For those unfamiliar with Charles Johnson, this week’s Washington Post report on his texting relationship with Sen. JD Vance might not have had a significant impact, but the closer one looks at the details, the worse the story appears.
The day after JD Vance was elected to the U.S. Senate in 2022, he received a congratulatory text from Charles Johnson, a blogger and entrepreneur who has zealously promoted right-wing conspiracy theories. Johnson assumed the posture of a wise mentor, cautioning the first-time officeholder to choose his staff carefully and repeatedly pressing him on his committee assignments.
At first blush, some readers are probably shrugging their shoulders. A far-right senator texting with a far-right media personality? This must happen all of the time.
But Johnson isn’t just some random conservative blogger. A Semafor report described him as “a notorious Internet troll [whom] the Republican Jewish Coalition had labeled a ‘Holocaust denier.’”
And when candidates for national office have texting relationships with someone like this, it’s worth paying attention to.
A spokesperson for the senator told Politico this week that Johnson “spam texted” Vance, and the Ohio Republican “usually ignored him.” Similarly, Vance told Semafor, “He’s kind of a crazy person. He’s kind of pathetic, and I just largely ignored him.”
This might also seem plausible. Just because some fringe figure obtained the cellphone number of a prominent GOP official doesn’t necessarily mean that the Republican officeholder actually interacted with the figure in a direct and meaningful way.
The trouble, however, is that the Post’s reporting tells a very different kind of story.
Their correspondence over the next 20 months — extending into the weeks before former president Donald Trump picked Vance as his running mate — offers a glimpse of the Republican vice-presidential nominee’s off-the-cuff musings, often matching his public expressions but voiced with much less polish and more profanity. Vance was just as casual in discussing America’s foreign alliances as he was in evaluating his own private alliances with the GOP’s moneyed class.
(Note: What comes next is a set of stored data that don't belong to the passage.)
Relaxed structures: amorphous Hf72Mg23Sc5 oxide

A learned potential made each cell by melting and quenching, and DFT then relaxed it at 0 K.

A cell of the glass, with its volume free (Hf26Mg8O63Sc2), relaxed in r2SCAN+rVV10:
99
Lattice="10.6213 0 0 0 10.6213 0 0 0 10.6213" pbc="T T T"
Hf 1.983 6.203 0.091
O 4.992 7.754 0.343
O 0.789 2.086 0.538
O 6.225 4.713 0.583
O 8.828 4.553 0.714
O 3.347 3.205 0.802
Hf 9.421 6.481 0.94
Hf 9.858 0.686 1.099
Hf 6.027 0.744 1.197
O 0.604 7.436 1.202
O 7.861 10.557 1.245
O 1.013 4.925 1.32
O 7.822 7.65 1.263
Hf 2.683 1.367 1.353
O 2.923 8.827 1.619
O 3.448 6.014 1.654
O 9.849 9.453 2.133
O 1.149 0.315 2.178
O 4.313 0.681 2.239
Mg 6.153 4.155 2.43
Hf 4.528 7.693 2.404
Mg 9.577 4.001 2.487
O 6.425 2.126 2.645
Hf 2.485 4.392 2.61
Hf 1.079 8.843 2.627
Hf 7.931 9.11 2.744
O 5.878 9.253 2.715
O 9.526 1.89 2.887
O 2.518 2.363 3.175
O 9.516 5.917 3.232
O 4.468 3.976 3.441
O 7.782 4.079 3.576
O 5.757 6.35 3.618
O 0.567 3.839 3.713
Hf 0.764 1.668 3.805
Mg 4.567 2.02 3.767
Hf 7.732 1.996 4.219
O 0.975 7.548 4.172
O 3.766 8.419 4.201
O 2.549 5.57 4.344
O 8.321 7.951 4.329
O 7.857 10.533 4.326
O 0.655 10.244 4.473
Hf 7.765 5.931 4.566
Mg 5.028 9.923 4.611
Hf 0.36 5.559 4.864
Hf 4.548 5.244 5.034
O 3.778 0.74 5.153
O 5.971 2.089 5.265
Hf 2.428 7.793 5.596
O 1.202 1.805 5.701
O 6.368 4.82 5.813
O 8.346 2.726 5.968
O 9.203 5.485 5.96
Hf 8.037 9.05 6.033
O 7.119 7.164 6.346
O 6.073 9.592 6.304
O 3.75 3.862 6.353
O 0.862 4.16 6.432
Hf 0.591 10.61 6.426
O 3.909 6.617 6.518
Hf 3.129 1.894 6.584
O 1.24 6.508 6.582
O 9.25 10.554 6.768
Hf 6.514 3.097 6.919
O 1.518 8.939 6.885
Mg 9.738 3.563 7.043
Mg 5.452 7.746 7.246
O 9.438 7.968 7.188
Hf 2.24 5.011 7.568
O 2.103 0.57 7.72
O 4.725 1.813 7.91
Hf 8.346 6.418 7.882
O 10.305 1.912 8.027
Sc 5.731 10.594 8.188
O 7.245 1.752 8.273
O 8.37 4.355 8.326
Mg 0.545 7.626 8.252
O 4.401 9.032 8.29
O 2.424 3.045 8.546
Hf 8.806 0.603 8.694
O 5.841 4.147 8.707
O 7.534 9.664 8.65
O 6.608 6.996 8.864
O 1.03 5.606 9.041
Hf 1.187 1.551 9.259
O 3.572 5.23 9.46
Hf 4.274 3.172 9.57
O 9.339 6.904 9.615
O 2.111 7.954 9.614
O 10.419 10.575 9.862
Hf 7.562 3.531 10.045
Sc 5.367 5.967 10.021
Hf 3.608 9.162 10.113
O 2.889 0.499 10.177
Mg 6.902 8.535 10.22
O 5.514 10.168 10.274
O 8.68 1.877 10.454
O 5.847 2.236 10.526

A cell of the glass, with its volume free (Hf26Mg8O63Sc2), relaxed in r2SCAN+rVV10:
99
Lattice="10.6244 0 0 0 10.6244 0 0 0 10.6244" pbc="T T T"
Hf 6.447 3.695 0.055
O 7.671 7.826 0.067
Hf 5.632 7.833 0.402
O 6.483 1.708 0.472
O 8.423 10.391 0.507
Hf 3.184 10.228 0.553
O 4.56 3.721 0.807
O 1.525 6.33 0.822
O 5.477 9.925 0.756
O 1.238 10.473 0.751
O 10.208 8.381 0.945
O 2.128 3.078 0.954
O 9.938 2.838 1.111
O 9.592 5.666 1.236
Hf 0.648 4.382 1.545
O 6.933 4.939 1.517
O 4.188 6.675 1.488
O 3.776 1.155 1.734
Hf 8.33 8.852 1.962
O 6.487 7.732 2.248
O 2.921 8.994 2.224
Hf 5.646 0.617 2.351
Hf 3.608 3.167 2.53
Mg 2.419 6.84 2.48
Hf 0.813 9.49 2.481
Mg 9.319 1.682 2.66
Hf 8.38 5.425 2.797
O 9.676 10.296 2.793
O 2.199 4.713 2.899
O 5.707 2.453 3.042
O 7.164 10.169 3.139
Hf 5.222 6.541 3.362
O 8.805 7.446 3.52
O 0.972 7.733 3.483
O 8.268 3.481 3.563
O 10.312 5.092 3.686
O 4.591 4.587 3.881
O 10.427 2.22 4.147
O 1.688 10.417 4.099
O 4.791 10.498 4.118
O 6.849 5.6 4.247
O 3.42 6.934 4.185
O 3.052 2.349 4.274
Sc 3.284 9.068 4.332
Hf 6.407 3.592 4.534
Sc 2.678 4.945 4.932
Hf 10.358 7.034 4.894
O 5.759 7.898 4.869
Hf 1.407 1.516 5.108
Hf 6.563 9.743 5.16
Hf 9.747 3.789 5.283
Mg 4.309 1.219 5.644
O 8.074 0.396 5.666
Mg 7.307 6.818 5.67
O 1.169 3.665 5.816
O 9.061 5.793 5.869
O 5.544 2.605 5.964
O 1.294 6.247 6.118
O 7.929 3.395 6.157
O 10.549 8.565 6.236
O 3.062 9.02 6.308
O 0.18 0.747 6.643
O 7.765 8.55 6.582
O 2.707 1.182 6.662
O 5.503 10.496 6.657
O 3.392 4.647 6.753
Mg 7.025 1.721 6.856
Hf 9.245 10.161 7.047
Hf 1.679 8.011 7.289
O 6.638 6.055 7.4
O 10.113 3.89 7.645
Mg 8.311 4.763 7.671
Mg 4.569 9.009 7.671
Hf 1.403 4.641 7.771
Hf 4.81 5.325 7.992
O 3.638 7.121 7.995
Hf 1.583 0.797 8.234
O 7.85 0.715 8.296
Hf 7.69 7.716 8.552
O 1.669 2.813 8.719
O 1.363 9.462 8.657
O 1.221 6.687 8.849
O 9.2 9.008 8.785
O 8.96 6.228 8.89
O 5.226 3.521 8.955
O 6.083 8.952 9.034
O 10.4 1.054 9.243
O 3.022 4.823 9.234
O 8.032 3.582 9.398
O 3.316 0.901 9.539
Hf 9.919 2.955 9.621
O 5.263 6.204 9.825
Hf 6.965 0.085 9.932
Hf 3.375 2.927 9.954
O 0.352 4.622 10.047
Hf 3.058 6.627 10.123
O 3.69 8.527 10.192
Mg 10.251 9.991 10.235
Hf 10.286 6.692 10.313

A cell of the glass, with its volume free (Hf26Mg9O64Sc2), relaxed in r2SCAN+rVV10:
101
Lattice="10.8243 0 0 0 10.8243 0 0 0 10.8243" pbc="T T T"
O 1.727 9.83 0.137
Hf 4.858 2.658 0.326
Hf 1.275 2.396 0.401
O 7.364 5.977 0.537
O 10.216 1.338 0.707
Hf 2.27 5.242 0.668
Mg 8.387 2.541 0.929
O 6.807 8.484 0.902
O 10.239 9.389 0.87
O 5.08 0.707 1.302
O 3.349 3.698 1.271
O 3.332 8.676 1.337
O 6.41 3.173 1.401
Hf 8.631 7.625 1.424
O 0.674 4.125 1.521
Hf 1.138 8.247 1.522
Hf 3.144 10.813 1.482
O 4.999 6.019 1.591
Hf 6.792 10.487 1.718
Mg 5.082 7.97 2.025
O 1.495 1.02 2.087
O 8.677 4.135 2.051
Hf 6.787 4.971 2.25
O 10.418 6.934 2.241
Hf 9.907 0.007 2.33
O 8.146 1.03 2.278
O 2.196 6.478 2.308
O 8.446 9.313 2.696
Hf 10.24 4.867 2.868
O 7.827 6.611 3.071
O 5.699 9.532 3.061
O 0.639 9.308 3.21
O 3.291 10.716 3.479
Hf 3.702 5.768 3.623
O 5.625 4.954 3.935
O 4.487 7.535 3.933
O 10.404 0.787 4.08
O 10.681 3.375 4.169
Hf 1.486 0.2 4.438
Sc 7.708 8.164 4.417
O 3.159 3.95 4.454
O 10.578 5.791 4.706
Hf 0.532 7.634 4.704
Hf 4.421 9.448 4.692
O 7.908 3.396 4.768
O 2.189 6.254 4.959
O 9.507 8.552 5.087
O 2.269 9.112 5.083
O 1.9 1.949 5.339
Hf 9.348 2.128 5.292
Hf 1.34 4.353 5.273
O 4.811 0.63 5.508
O 6.402 9.249 5.496
Hf 6.708 4.653 5.679
O 8.64 0.269 5.909
Hf 3.853 2.359 5.854
O 7.084 6.687 5.933
Mg 6.653 0.239 6.232
O 0.807 10.594 6.429
O 5.093 3.843 6.525
O 4.118 8.505 6.596
O 0.415 7.868 6.675
O 10.21 2.697 6.941
Hf 9.798 9.716 6.852
O 1.825 4.13 7.112
Sc 5.941 8.123 7.077
Hf 2.139 8.98 7.15
O 6.978 1.838 7.265
Mg 1.26 2.171 7.548
O 7.57 4.488 7.511
O 3.246 1.876 7.622
Mg 8.238 6.314 7.62
O 8.854 8.2 7.889
O 6.62 9.859 8.108
Mg 6.037 3.336 8.221
Mg 9.23 3.748 8.322
O 9.986 5.597 8.358
O 2.117 7.277 8.361
Mg 2.397 5.245 8.542
O 0.453 9.318 8.63
O 9.248 10.808 8.629
O 6.67 6.925 8.709
O 3.167 9.807 8.708
Hf 10.674 7.329 8.886
Mg 3.82 0.76 9.01
Hf 7.491 1.026 8.972
O 0.855 1.474 9.416
O 5.538 1.623 9.507
Hf 7.351 8.718 9.622
O 8.325 2.646 9.749
O 5.282 4.229 9.803
O 1.63 4.064 9.975
O 5.062 8.196 9.989
Hf 3.08 8.275 9.994
Hf 10.727 10.669 10.014
O 3.502 6.135 10.112
Hf 5.608 6.124 10.325
O 9.091 7.718 10.261
O 7.507 10.569 10.618
O 1.101 7.093 10.665
O 3.089 1.45 10.782

A cell of the glass, with its volume free (Hf26Mg8O63Sc2), relaxed in r2SCAN+rVV10:
99
Lattice="10.4549 0 0 0 10.4549 0 0 0 10.4549" pbc="T T T"
O 3.068 0.14 0.027
O 0.619 1.333 0.03
O 9.645 6.762 0.074
O 8.383 1.144 0.169
O 1.001 4.133 0.197
Sc 7.746 6.169 0.444
Hf 4.843 4.309 0.779
Hf 9.83 10.235 0.945
O 3.74 2.568 1.024
Sc 2.483 8.777 0.957
O 5.902 0.517 1.055
Mg 5.973 8.933 1.196
Mg 2.285 1.182 1.527
O 8.987 3.111 1.63
Hf 7.26 1.821 1.83
O 1.986 6.953 1.794
Mg 1.862 4.006 1.932
O 5.608 6.07 1.9
O 9.533 8.508 1.92
O 4.182 8.593 2.015
O 1.178 9.999 2.03
Hf 10.359 6.569 2.099
O 6.181 3.543 2.23
O 8.353 5.892 2.316
O 3.599 4.672 2.427
O 8.865 0.746 2.711
O 1.301 2.237 2.891
Hf 3.842 6.724 2.927
O 0.347 4.712 2.982
O 6.472 9.213 3.003
O 3.519 0.8 3.154
Mg 4.382 2.847 3.347
Hf 9.913 2.91 3.446
Hf 6.782 5.288 3.463
Mg 10.416 9.174 3.482
O 6.39 1.432 3.842
O 0.367 7.31 3.937
Hf 4.781 9.791 3.885
Mg 7.629 10.282 4.097
O 8.076 3.666 4.164
O 5.41 6.56 4.447
O 3.449 8.343 4.386
Hf 2.043 1.089 4.593
O 2.864 5.902 4.614
O 2.956 2.919 4.857
O 5.466 4.019 4.857
O 8.879 9.041 4.895
O 10.34 1.28 4.983
O 7.876 6.386 4.952
O 1.234 9.624 4.961
Mg 1.75 4.467 5.3
Hf 1.754 7.563 5.347
O 10.408 3.705 5.4
Hf 6.888 2.587 5.472
O 6.179 9.54 5.496
O 4.031 0.637 5.662
Hf 9.309 5.446 5.948
Hf 4.483 5.615 5.982
Hf 7.359 8.02 6.138
O 0.749 5.96 6.182
Hf 10.038 9.988 6.195
O 8.177 1.134 6.256
O 1.717 1.535 6.743
O 8.186 3.894 6.735
Hf 3.684 2.375 6.765
Hf 9.851 2.411 6.877
O 3.032 4.339 7.007
O 3.353 7.086 6.958
O 0.662 8.438 7.102
Mg 4.952 9.807 7.084
O 5.716 2.63 7.161
O 8.491 9.151 7.433
O 5.782 5.377 7.502
O 8.725 6.647 7.463
O 5.849 7.987 7.482
O 3.066 9.894 7.883
O 10.189 0.589 7.969
O 0.413 3.375 8.316
Hf 2.384 8.089 8.391
O 8.441 2.319 8.545
Hf 6.932 3.912 8.535
O 5.952 0.24 8.658
Hf 7.976 0.323 8.681
Hf 1.723 0.696 8.8
O 3.237 2.144 8.757
O 1.145 6.48 8.837
Hf 9.816 7.781 8.818
Hf 1.922 4.688 8.918
Hf 5.278 6.85 9.042
O 8.491 4.545 9.709
O 1.05 9.092 9.687
O 3.68 5.168 9.753
O 3.728 7.885 9.826
O 8.904 9.331 9.827
O 6.197 5.273 9.944
O 5.975 2.848 10.037
Hf 4.724 1.232 10.051
Hf 9.724 3.019 10.178
O 6.607 7.752 10.231

A cell of the glass, with its volume free (Hf26Mg8O63Sc2), relaxed in r2SCAN+rVV10:
99
Lattice="10.6504 0 0 0 10.6504 0 0 0 10.6504" pbc="T T T"
O 10.468 6.446 0.061
Hf 0.356 10.223 0.08
Hf 3.567 7.976 0.156
O 0.266 4.018 0.382
Mg 6.579 10.263 0.494
O 10.615 1.429 0.72
Hf 6.154 2.91 0.685
O 8.151 3.255 0.75
O 8.058 5.966 1.164
O 4.481 9.642 1.15
O 9.836 9.137 1.277
O 2.285 2.314 1.637
Mg 0.907 5.554 1.599
O 6.863 8.483 1.618
Hf 3.215 0.553 1.902
O 7.649 0.714 1.873
O 5.722 4.496 1.889
O 1.731 9.808 1.87
O 4.983 1.829 1.964
Hf 9.176 1.914 2.05
O 4.029 7.152 1.959
Mg 8.892 7.471 2.183
O 2.564 4.968 2.448
O 0.253 7.116 2.847
Mg 7.425 4.842 2.884
Hf 5.18 8.612 2.944
Hf 4.376 5.395 3.104
Hf 0.207 9.16 3.053
O 0.267 4.272 3.239
Hf 1.974 3.188 3.45
O 8.489 3.178 3.437
O 9.966 0.601 3.531
O 4.481 10.602 3.502
O 8.551 6.155 3.726
O 5.979 6.8 3.731
Mg 7.973 10.437 3.654
O 2.238 1.062 3.801
O 8.965 8.737 3.819
Hf 5.315 2.052 3.985
O 3.865 3.433 3.981
O 3.601 8.376 4.393
O 6.496 9.274 4.365
O 6.275 3.895 4.492
Hf 10.393 5.76 4.453
O 7.038 1.21 4.79
Hf 7.52 7.562 4.95
O 1.153 9.505 4.877
O 3.994 5.689 5.102
Hf 3.153 10.298 5.062
Sc 0.216 0.85 5.436
Hf 8.082 2.935 5.44
O 1.325 6.773 5.407
O 1.453 2.916 5.528
O 4.384 1.33 5.673
O 9.427 7.127 5.835
O 9.441 4.547 5.865
Hf 3.212 7.25 6.019
Mg 6.13 10.37 6.016
Sc 5.548 4.861 6.207
O 9.594 2.004 6.314
O 7.136 6.047 6.381
Hf 0.207 8.377 6.395
O 9.708 10.015 6.414
O 1.997 0.43 6.726
O 4.211 9.357 6.67
O 7.129 8.658 6.78
Hf 2.834 2.383 6.924
O 6.756 3.278 6.947
Mg 10.608 3.535 7.235
O 4.192 3.805 7.488
Hf 8.899 5.897 7.476
O 4.492 6.493 7.52
O 1.925 8.29 7.509
O 6.972 0.549 7.628
O 0.397 5.683 7.79
Mg 5.549 8.214 7.937
Hf 8.414 9.79 8.056
O 9.815 7.967 8.197
O 4.011 1.186 8.252
Hf 5.829 2.068 8.314
O 1.43 2.748 8.307
O 9.172 4.109 8.542
Hf 2.897 10.104 8.455
Hf 4.196 5.074 9.192
O 7.974 6.214 9.24
Hf 0.85 7.024 9.151
O 9.835 10.523 9.211
O 4.322 9.013 9.253
O 5.85 3.856 9.591
O 7.176 8.96 9.57
O 2.65 6.347 9.865
O 1.753 8.797 9.987
O 6.203 1.286 10.13
O 2.217 0.608 10.158
O 3.238 3.717 10.207
O 5.167 6.68 10.194
Hf 1.581 2.653 10.366
Hf 9.149 4.783 10.411
Hf 6.993 7.239 10.637

A cell of the glass, with its volume free (Hf26Mg9O64Sc2), relaxed in r2SCAN+rVV10:
101
Lattice="10.7132 0 0 0 10.7132 0 0 0 10.7132" pbc="T T T"
O 1.829 2.397 0.203
O 8.965 9.302 0.176
O 1.115 10.243 0.178
Hf 6.537 3.556 0.409
Mg 8.046 6.304 0.456
O 9.966 6.681 0.75
O 6.536 10.542 0.836
O 4.811 4.316 0.939
O 3.887 0.323 1.108
Sc 0.122 8.563 1.221
O 7.965 4.561 1.439
O 7.042 7.603 1.439
Hf 2.01 0.92 1.481
Mg 10.325 4.861 1.484
O 3.882 7.504 1.451
O 2.751 4.681 1.95
O 8.626 0.72 1.954
O 5.836 2.355 1.957
Hf 7.952 9.375 1.996
O 10.617 3.092 2.307
Hf 5.291 0.386 2.604
O 1.5 8.361 2.606
Hf 5.499 7.565 2.723
O 0.618 0.392 2.813
Hf 2.366 6.616 2.807
Hf 4.449 3.756 2.913
O 5.503 5.595 2.902
O 9.596 8.863 2.883
O 2.893 2.274 3.03
O 0.658 5.638 2.975
O 6.346 9.474 3.243
Hf 9.793 1.596 3.355
Mg 7.383 4.673 3.38
Sc 1.396 3.852 3.52
O 3.781 10.177 3.6
O 3.814 7.355 4.056
Mg 0.345 9.496 4.105
O 5.262 1.609 4.281
O 8.317 2.893 4.292
O 3.172 4.823 4.446
O 8.587 5.54 4.608
O 6.341 7.223 4.608
O 5.808 4.156 4.719
Mg 3.385 1.154 4.789
O 0.252 2.637 4.837
O 9.82 0.324 5.149
Hf 3.214 9.071 5.167
Hf 4.804 5.913 5.334
O 1.457 8.033 5.299
O 1.784 10.618 5.271
Hf 6.602 2.445 5.524
O 0.686 5.123 5.52
Hf 9.574 4.051 5.651
O 9.417 8.309 5.817
Hf 7.816 7.027 5.858
O 2.679 2.385 6.219
O 7.362 0.735 6.308
O 4.15 10.476 6.345
Hf 0.76 1.204 6.386
O 4.314 7.794 6.447
Hf 0.279 7.011 6.48
Hf 8.74 10.088 6.725
Hf 2.154 4.354 6.768
O 8.071 3.437 6.92
O 9.3 5.838 6.948
O 3.945 5.179 6.991
O 6.538 5.91 6.996
O 7.105 8.688 7.12
O 5.465 2.489 7.176
O 0.184 3.07 7.323
O 10.467 10.618 7.634
Hf 5.059 9.204 7.662
O 1.195 5.817 7.912
Hf 3.769 1.809 8.041
Mg 6.782 1.287 8.145
O 1.964 0.78 8.197
O 0.108 8.097 8.234
Hf 7.99 4.967 8.29
Mg 5.134 5.899 8.448
O 2.444 3.46 8.61
O 5.118 0.278 8.701
O 3.081 9.037 8.699
O 8.009 10.47 8.734
Hf 1.2 9.746 8.957
O 8.494 6.799 9.277
O 5.434 7.919 9.287
Mg 7.593 8.542 9.282
Hf 0.441 3.107 9.391
O 9.571 4.442 9.428
O 6.499 4.93 9.621
Hf 10.706 6.404 9.558
O 3.606 5.841 9.69
O 4.41 2.563 9.863
O 10.045 1.634 10.029
O 7.123 2.009 9.972
Hf 3.507 7.688 10.211
O 1.45 7.695 10.401
Hf 8.51 0.607 10.55
Mg 5.235 0.875 10.519
O 1.023 4.797 10.522
Hf 3.091 4.072 10.61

With Johnson, he pondered responsibility for the sabotage of the Nord Stream gas pipelines and crudely described his aversion to the Ukrainian government and refusal to consider its pleas for U.S. assistance.
The Post’s report, which has not been independently verified by MSNBC or NBC News, went on to note that the texts reflected a senator “engaged in the kind of freewheeling communication ordinarily tightly controlled by congressional staff.”
This reportedly included the Ohioan asking Johnson for his thoughts on alien spacecrafts, the Republican Party’s position on Israeli Prime Minister Benjamin Netanyahu, and the death of convicted sex offender Jeffrey Epstein.
We can probably all think of people in our lives whom we’ve “largely ignored.” We also haven’t sent them a series of texts like these.
The more reporting like this comes to light, the tougher it is for Vance to avoid the “weird” label he doesn’t appear to like.